Tuesday, October 5, 2010

Normalizing City, State, and Zip


Recently, I ran into a question on the internet about normalization that I thought would be good to repeat.

THE QUESTION:

 I'm toying with the idea of starting a new project, so I'm in brainstorming mode for table design. I'll be recording customer information in this application. Typical stuff: First and Last Names, Company, Street, Apt, City State and Zip, Phone numbers(s) and extensions, E-mail.

How do you guys recommend setting up the tables for City State and Zip? I was thinking that I would have:

TBL_General_State
PKStateID
StateAbbr (Limited to 2 letters)
StateName


TBL_General_City
PKCityID
FKStateID (Lookup to TBL__State)
CityName


TBL_General_Zip
PKZipID
FKCityID (Lookup to TBL__City
ZipCode


My customer information then would record only the zip code (PKZipID). And I could then use queries for the state, city, and zip information for forms, reports, etc.

Or is this beyond overkill?

ANSWER:

 By strict normalization theory, having City, State, and Zip in the same table violates the 3rd Normal Form because there are functional dependencies between those fields. However, functional dependencies are not all the same. There are strong dependencies and weak dependencies.

A strong dependency is one in which the value of a dependent field MUST be changed if another field is changed. For instance, suppose I have Quantity, Price, and ExtendedPrice, where ExtendedPrice is a calculation of the other two. If I change either Quantity or Price, the ExtendedPrice MUST be changed.

A weak dependency is one in which the value of a dependent field MAY be changed if another field is changed. City, State, and Zip are examples of weak dependencies. If I change a person's city, I may not have to change their state. They may have moved within the same state. Likewise, if I change the state, I may not have to change the city. There is, after all, a Grand Rapids, Michigan and Grand Rapids, Minnesota. The relationship between city and zip is even more complicated.

Now, it is possible to represent these fields in a fully normalized fashion, but I contend that it is more trouble for very little gain. There are two main reasons for normalizing data: minimize redundant data and maximize data integrity. Both of these can be achieved by using lookup tables for City and State without trying to represent the relationship between the two. A zip code could be mis-typed, of course, but it could also be mis-selected from a list, so to my mind there's no real reason to have a lookup table.

If you did normalize these fields, you could have a selection process that would present all possible combinations of values if you selected the City. For instance, if you had a combo box for City, you could have cascading combo boxes to select only the appropriate States and Zip codes.

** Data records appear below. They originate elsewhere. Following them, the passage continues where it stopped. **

Estimates for ideal, clean interfaces

Compound & Theory & Work of separation [J/m2] \\
\hline
BaWO4 (112) (I4_1/a)/BaO2 (001) (I4/mmm) interface & ML-r²SCAN+rVV10 & 0.53 \\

Rough figures, taken from calculations and perturbed at random

Compound, Symmetry, Case, Functional, Remark, Result
rutile germanium oxide, "P4₂/mnm, #136", nearest-neighbor V_O–V_O pair, approximate HSE06, at or just beyond a band edge in HSE06, transition level ε(0/−2) measured from the VBM 3.82 eV
monoclinic hafnium dioxide, -, nearest-neighbor Ta_Hf–Y_Hf pair, approximate HSE06, -, transition level ε(0/−1) measured from the VBM 4.48 eV
4H-carborundum, "P6₃mc, #186", nearest-neighbor S_C–Ti_Si pair, approximate HSE06, -, transition level ε(+1/0) measured from the VBM 2.56 eV
wurtzite AlN, P63mc, Sc on Al's site next to Y on Al's site, approximate HSE06, -, transition level ε(0/−1) measured from the VBM 5.9 eV
diamond cubic elemental silicon, -, nearest-neighbor Ge_Si–V_Si pair, approximate HSE06, the host may rearrange around Ge_Si–v_Si(-2), transition level ε(−1/−2) measured from the VBM 1.05 eV
h-boron nitride, "P6₃/mmc, #194", nearest-neighbor Mg_B–V_B pair, approximate HSE06, Mg_B–v_B(0) can rearrange into a lower defect; Mg_B–v_B(0) has rearranged away from the named sites; Mg_B–v_B(-1) has rearranged away from the named sites; Mg_B–v_B can rearrange into a lower defect, transition level ε(0/−1) measured from the VBM 2.23 eV
alpha-quartz silicon dioxide, "P3₂21, #154", nearest-neighbor S_O–V_Si pair, approximate HSE06, -, transition level ε(+2/0) measured from the VBM 3.54 eV
zircon-type hafnium orthosilicate, -, nearest-neighbor Si_Hf–Hᵢ pair, approximate HSE06, -, transition level ε(+2/+1) measured from the VBM 0.48 eV
α-aluminium oxide, "R3̄c, #167", nearest-neighbor V_Al–V_O pair, approximate HSE06, -, transition level ε(−1/−2) measured from the VBM 5.22 eV
2H-molybdenum(IV) sulfide, "P6₃/mmc, #194", nearest-neighbor V_Mo–Hᵢ pair, approximate HSE06, -, transition level ε(0/−1) measured from the VBM 0.07 eV
sinoite (disilicon dinitride oxide), -, nearest-neighbor F_O–F_O pair, approximate HSE06, -, transition level ε(+2/0) measured from the VBM 3.75 eV
InGaZnO₄ (indium gallium zinc oxide), "P2/m, #10", "nearest-neighbor W_In–V_Zn pair, alloy in an ordered configuration", approximate HSE06, -, transition level ε(+2/+1) measured from the VBM 0.27 eV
Estimated by a model fitted to DFT

formula; method; remark; work of separation W_sep [J m-2]
P63/mcm Sc5Ge3(10-10) on P-3m1 Ti2O(0001); ML-predicted r2SCAN+rVV10; -; 3.63
film of P63/mmc Ti3AlC2 (0001) on I4/mmm NbPd3 (001); ML-predicted r2SCAN+rVV10; -; 4.74
film of Fm-3m Co2MnSi (111) on F-43m GaAs (111)A; ML-predicted r2SCAN+rVV10; this method failed a lab check: work of separation; 2.69
film of Pm-3m MgAu (110) on Pnma BaCu2Se2 (100); ML-predicted r2SCAN+rVV10; this method failed a lab check: work of separation; 1.52
film of I4/mcm Nb5Ge3 (110) on I4/mmm VNi3 (001); ML-predicted r2SCAN+rVV10; -; 4.65
film of Pm-3m BaMoO3 (100) on Pnma Sb2Se3 (101); ML-predicted r2SCAN+rVV10; this method failed a lab check: work of separation; 0.83
film of Cm InGa3N4 (010) [wurtzite (11-20)] on I-4 ZnAl2Se4 (100); ML-predicted r2SCAN+rVV10; -; 0.57
Pm-3m ScPt3(111) on Fm-3m Al(110); ML-predicted r2SCAN+rVV10; -; 3.49
film of Pmmn TaNi3 (010) on Fm-3m Li2Te (110); ML-predicted r2SCAN+rVV10; this method failed a lab check: work of separation; 1.67
film of I4/mmm In (101) on Fd-3m Ag2MoO4 (111); ML-predicted r2SCAN+rVV10; this method failed a lab check: work of separation; 0.88
film of Cmcm CaTi2O4 (001) on Pm-3m HfRu (110); ML-predicted r2SCAN+rVV10; -; 2.29
film of Pm-3m FeNi3 (100) on P6/mmm ThNi2 (0001); ML-predicted r2SCAN+rVV10; -; 4.48
Sc (0001)/NbO (110) (niobium monoxide structure) interface; ML-predicted r2SCAN+rVV10; this method has passed no lab check, and failed one on pairs that react; 3.84
P63/mmc Be(0001) on Fm-3m Pt(111); ML-predicted r2SCAN+rVV10; -; 5.04
Re (0001)/CoSi (110) (FeSi structure) interface; ML-predicted r2SCAN+rVV10; this method has passed no lab check, and failed one on pairs that react; 4.09
Fm-3m ThO2(111) on C2/c LaNbO4(22-1); ML-predicted r2SCAN+rVV10; -; 1.74
NiAl (110)/B-ended MgB2 (10−14) (aluminium diboride structure) interface; ML-predicted r2SCAN+rVV10; this method has passed no lab check, and failed one on pairs that react; 2.16
P213 PdGa(111) on P63/mmc WSe2(0001); ML-predicted r2SCAN+rVV10; this method failed a lab check: work of separation; 0.87
V (110)/Mo5Si3 (101) (W5Si3 structure) interface; ML-predicted r2SCAN+rVV10; this method has passed no lab check, and failed one on pairs that react; 5.16
Mg (0001)/VSi2 (0001) (C40 structure) interface; ML-predicted r2SCAN+rVV10; this method has passed no lab check, and failed one on pairs that react; 1.95
film of P4/mmm CoPt (100) on P63/mmc Cd (0001); ML-predicted r2SCAN+rVV10; -; 2.65
I4/mcm Ta2B(101) on Pm-3m TmIn3(110); ML-predicted r2SCAN+rVV10; -; 3.08
film of Pnma YCrO3 (001) on Cmc21 Si2N2O (100); ML-predicted r2SCAN+rVV10; -; 3.35
Pm-3m CoGa(110) on C2/m Ni3Sn4(100); ML-predicted r2SCAN+rVV10; -; 2.78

But it would be just as easy to mis-select the right value from this list as it would be to mis-select from independent lookup tables. And, of course, you'd have to create and maintain these relationships.

Therefore, normalizing City, State, and Zip adds a complication to your data model for very little gain, and in my opinion, is a good example of when to denormalize.

.

3 comments:

AsherO said...

Keep in mind that some zip codes have multiple city names associated with them (usually in rural areas where a zip code covers a few towns). In such instances, by storing just the zip code, you're potentially risking having the wrong city for the zip code.

Roger Carlson said...

AsherO,

While that is true, I don't think the risk is any greater than if you select city and zip independently. In addition, the "cost" of maintaining the relationship is high.

As I said, it's more trouble than it's worth.

Anonymous said...

Sorry about showing up so late to the party, but zip is even *more* complicated than that if you want to cover all the edge cases: zip codes can span state boundaries, as well, so a city-state lookup may not properly cover rural areas where the nearest post office is in a different state than the address served. This just makes it even more difficult to remove zip code from the database.